Effect of single and blended amine carriers on CO2 separation from CO2/N2 mixtures using crosslinked thin-film poly(vinyl alcohol) composite membrane

Abstract

This article reports effect of different single and blended amine carriers on binary gas (20% CO2 balance N2) separation using novel CO2-selective crosslinked thin-film poly(vinyl alcohol) composite membranes. The characterization of the thin-film active layer had been carried out by Thermogravimetric analysis (TGA), Differential scanning calorimetry (DSC), Fourier transform infrared spectroscopy (FTIR) and X-ray diffraction (XRD).
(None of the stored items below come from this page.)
DFT results

quadruple perovskite DyCu3Mn4O12 by r2SCAN meta-GGA -> ΔE$_f$ -1.93 eV/atom
ScHf$_5$N$_6$ (R$\bar{3}$m) by r2SCAN meta-GGA -> shear elastic modulus 186 GPa, elastic modulus 452 GPa
BiCd$_2$O$_2$(AsO$_4$) (Cmc2$_1$), spin polarisation off by r2SCAN meta-GGA -> volume 14.0 A^3/atom
Ca7MnSn4Se16 (C2/m) by HSEsol -> calculated band gap 1.15 eV
TcAlGe (I4/mmm) by r2SCAN meta-GGA -> bulk modulus B 141 GPa
Nb$_2$GeN (P6$_3$/mmc) by r2SCAN meta-GGA -> calculated band gap 0.00 eV
β-trisilicon tetranitride, P at the Si position (PSi) by r2SCAN, against HSE06's band edges -> donor transition level below the conduction band minimum 1.72 eV, acceptor ionization energy ΔE$_A$ from the valence band edge 4.05 eV, deepest defect level measured from the nearest band edge 1.72 eV
SrFe$_2$(PO$_4$)$_2$ (P2$_1$/c) by r2SCAN+U -> ΔE$_f$ -2.53 eV/atom
Sc3PN (Cmcm), (131) surface by r2SCAN meta-GGA -> specific surface energy 1.33 J/m2
Y$_3$IrO$_6$ (R$\bar{3}$), Fe at the Ir position (FeIr) by the study of a defect (r2SCAN, against HSE06's band edges) -> ΔH$_f$ of the defect at E$_F$ = E$_{VBM}$ + E$_g$/2 in its most favorable growth limit -0.65 eV
Nd$_2$GeO$_5$ (P2$_1$/c) by r2SCAN meta-GGA (remark: 4f moments left out) -> total magnetic moment per atom 0.00 μB per atom
Heusler Ni$_2$MnGe (Fm$\bar{3}$m) by r2SCAN meta-GGA -> bulk modulus B 174 GPa
ErVO4 (I41/a) by r2SCAN+rVV10 (remark: 4f levels left out) -> calculated band gap 3.04 eV
Hg$_2$CdTe$_2$Se (Cmc2$_1$), interstitial Cl ($\mathrm{Cl_{i}}$) by a hydrogen-like model (on r2SCAN+rVV10's band mass) (remark: a hydrogen-like estimate) -> donor transition level below the conduction band minimum 0.00 eV, deepest defect level measured from the nearest band edge 0.00 eV
MgGeBr4 (R-3m) by r2SCAN+rVV10 -> density 4.15 g/cm3, energy relative to competing phases 13 meV per atom, cohesive energy 3.09 eV/atom
Ga4SnC4 (P63mc) by the study of doping limits (r2SCAN, against HSE06's band edges) -> n-type Fermi-level pinning position below the conduction band edge 1.64 eV, p-type pinning level E$_{pin}$ − E$_{VBM}$ -0.13 eV, larger of the n-type and p-type doping limits 1.64 eV
La3IrCd3 (R-3) by r2SCAN meta-GGA -> volume 28.3 A^3/atom
ZnAl$_2$Se$_2$S$_2$ (C2) by r2SCAN+rVV10 -> bulk modulus B 51 GPa
(10$\bar{1}$0)-oriented TiCrAs$_2$ surface (P$\bar{3}$m1) by r2SCAN meta-GGA -> E$_{ads}$(H) from r2SCAN -0.338 eV
(001)-oriented YCo$_2$Ge$_2$ surface (I4/mmm) by r2SCAN meta-GGA -> work function φ 2.86 eV
potassium calcium fluorocarbonate (P$\bar{6}$m2) by HSE06 hybrid DFT -> calculated minimum direct band gap 6.22 eV
(10$\bar{1}$4)-oriented LuNbC$_2$ surface (R$\bar{3}$m) by r2SCAN meta-GGA -> work function φ 3.97 eV
Ga$_{24}$WB$_7$N$_{32}$ (P1) by r2SCAN meta-GGA (remark: the magnetic order is undecided) -> total magnetic moment per atom 0.02 μB per atom
(230)-oriented Na$_2$CdGeS$_4$ surface (Pmn2$_1$) by r2SCAN meta-GGA -> specific surface energy 0.27 J/m2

The transport properties of CO2 (CO2 and N2 fluxes, CO2 and N2 permeability, and CO2/N2 selectivity) across the membrane were examined using counter flow flat sheet membrane module. The effects of active layer thickness (41 to 84micron), feed absolute pressure (1.7 to 6.2atm), temperature (90 to 125°C), and sweep side water flow rate (0.02 to 0.075cm3/min) on transport properties of CO2 across the membrane were analyzed. The dense layer containing amine carrier displays both high selectivity and permeability. It has been seen that the composite membrane of 25wt% poly(allylamine) and 15wt% 2-amino-2-hydroxymethyl-1,3-propanediol with 44 micron active layer thickness is having maximum CO2/N2 selectivity of 434 and CO2 permeability of 1826 Barrer at 2.8atm feed side absolute pressure and 100°C temperature.